3. If it doesn't need to be transparent, don't draw it that way. The quickest way to move the data in most cases is LDI
. Draw solid sprites separately, and possible, build a large sprite from smalled ones with some transparent sections, some opaque.
4. Keep your sprite data from crossing page boundaries on pixel rows (or at all if possible). For the same reason as 1 above, you may be able to increment your data pointer using INC reg8
.
5. Use mask tables to save memory. If you've got plenty of memory left, you can put your AND and OR masks for each sprite with the sprite data, this is the fatest approach for transparent sprites:
LD A,(DE) AND (HL) INC L OR (HL) INC L LD (DE),A INC E ;Total = 11 μs per byte
But in most cases, you don't have that much memory to store all your graphics. You can create a 256 AND mask table, and possibly also a 256 byte OR mask table. This is the quickest way to mask the data while saving some memory.

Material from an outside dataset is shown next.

{"formula": "monoclinic ordered Cd0.5Zn0.5S", "sg": "Cm", "xc": "r²SCAN", "vibrational Helmholtz energy A_vib at 50 K [meV/atom]": 35, "vibrational Helmholtz energy A_vib at 100 K [meV/atom]": 30, "vibrational Helmholtz energy A_vib at 200 K [meV/atom]": 11, "vibrational Helmholtz energy A_vib at 298 K [meV/atom]": -18, "vibrational Helmholtz energy A_vib at 600 K [meV/atom]": -150, "vibrational Helmholtz energy A_vib at 1000 K [meV/atom]": -384}
{"formula": "rhombohedral Tl3SbS3", "sg": "R3m", "xc": "r2SCAN+rVV10", "vibrational Helmholtz energy A_vib at 50 K [meV/atom]": 19, "vibrational Helmholtz energy A_vib at 100 K [meV/atom]": 9, "vibrational Helmholtz energy A_vib at 200 K [meV/atom]": -24, "vibrational Helmholtz energy A_vib at 298 K [meV/atom]": -69, "vibrational Helmholtz energy A_vib at 600 K [meV/atom]": -250, "vibrational Helmholtz energy A_vib at 1000 K [meV/atom]": -549}
{"formula": "ε-nickel nitride", "xc": "r²SCAN", "vibrational Helmholtz energy A_vib at 50 K [meV/atom]": 53, "vibrational Helmholtz energy A_vib at 100 K [meV/atom]": 51, "vibrational Helmholtz energy A_vib at 200 K [meV/atom]": 39, "vibrational Helmholtz energy A_vib at 298 K [meV/atom]": 18, "vibrational Helmholtz energy A_vib at 600 K [meV/atom]": -84, "vibrational Helmholtz energy A_vib at 1000 K [meV/atom]": -276}
{"formula": "monoclinic tin tungstate (SnWO4)", "sg": "P2_1/c", "xc": "r²SCAN", "vibrational Helmholtz energy A_vib at 50 K [meV/atom]": 63, "vibrational Helmholtz energy A_vib at 100 K [meV/atom]": 60, "vibrational Helmholtz energy A_vib at 200 K [meV/atom]": 48, "vibrational Helmholtz energy A_vib at 298 K [meV/atom]": 27, "vibrational Helmholtz energy A_vib at 600 K [meV/atom]": -73, "vibrational Helmholtz energy A_vib at 1000 K [meV/atom]": -260}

LD A,(BC) INC C LD L,A LD A,(DE) AND (HL) INC H OR (HL) DEC H LD (DE),A INC E ;Total = 15 μs per byte
The other advantage of using this method is that with a small change to the above code you can quite easily use different mask tables. In ZACK, I use a reversing table which has the two MODE 0 pixels reversed, essentially flipping the byte left to right. By then changing the INC C
to a DEC C
(and starting at a different offset in the sprite data) it's easy to flip a sprite, saving memory for sprites which can face both ways. Another table has the OR masks all set to ink 15 for every non-transparent pixel. This can then be masked again with a colour to create a solid colour version of a sprite.
Out of registers?
As you can see with the above code, all the 8 bit registers are used. What's left for loop counters etc?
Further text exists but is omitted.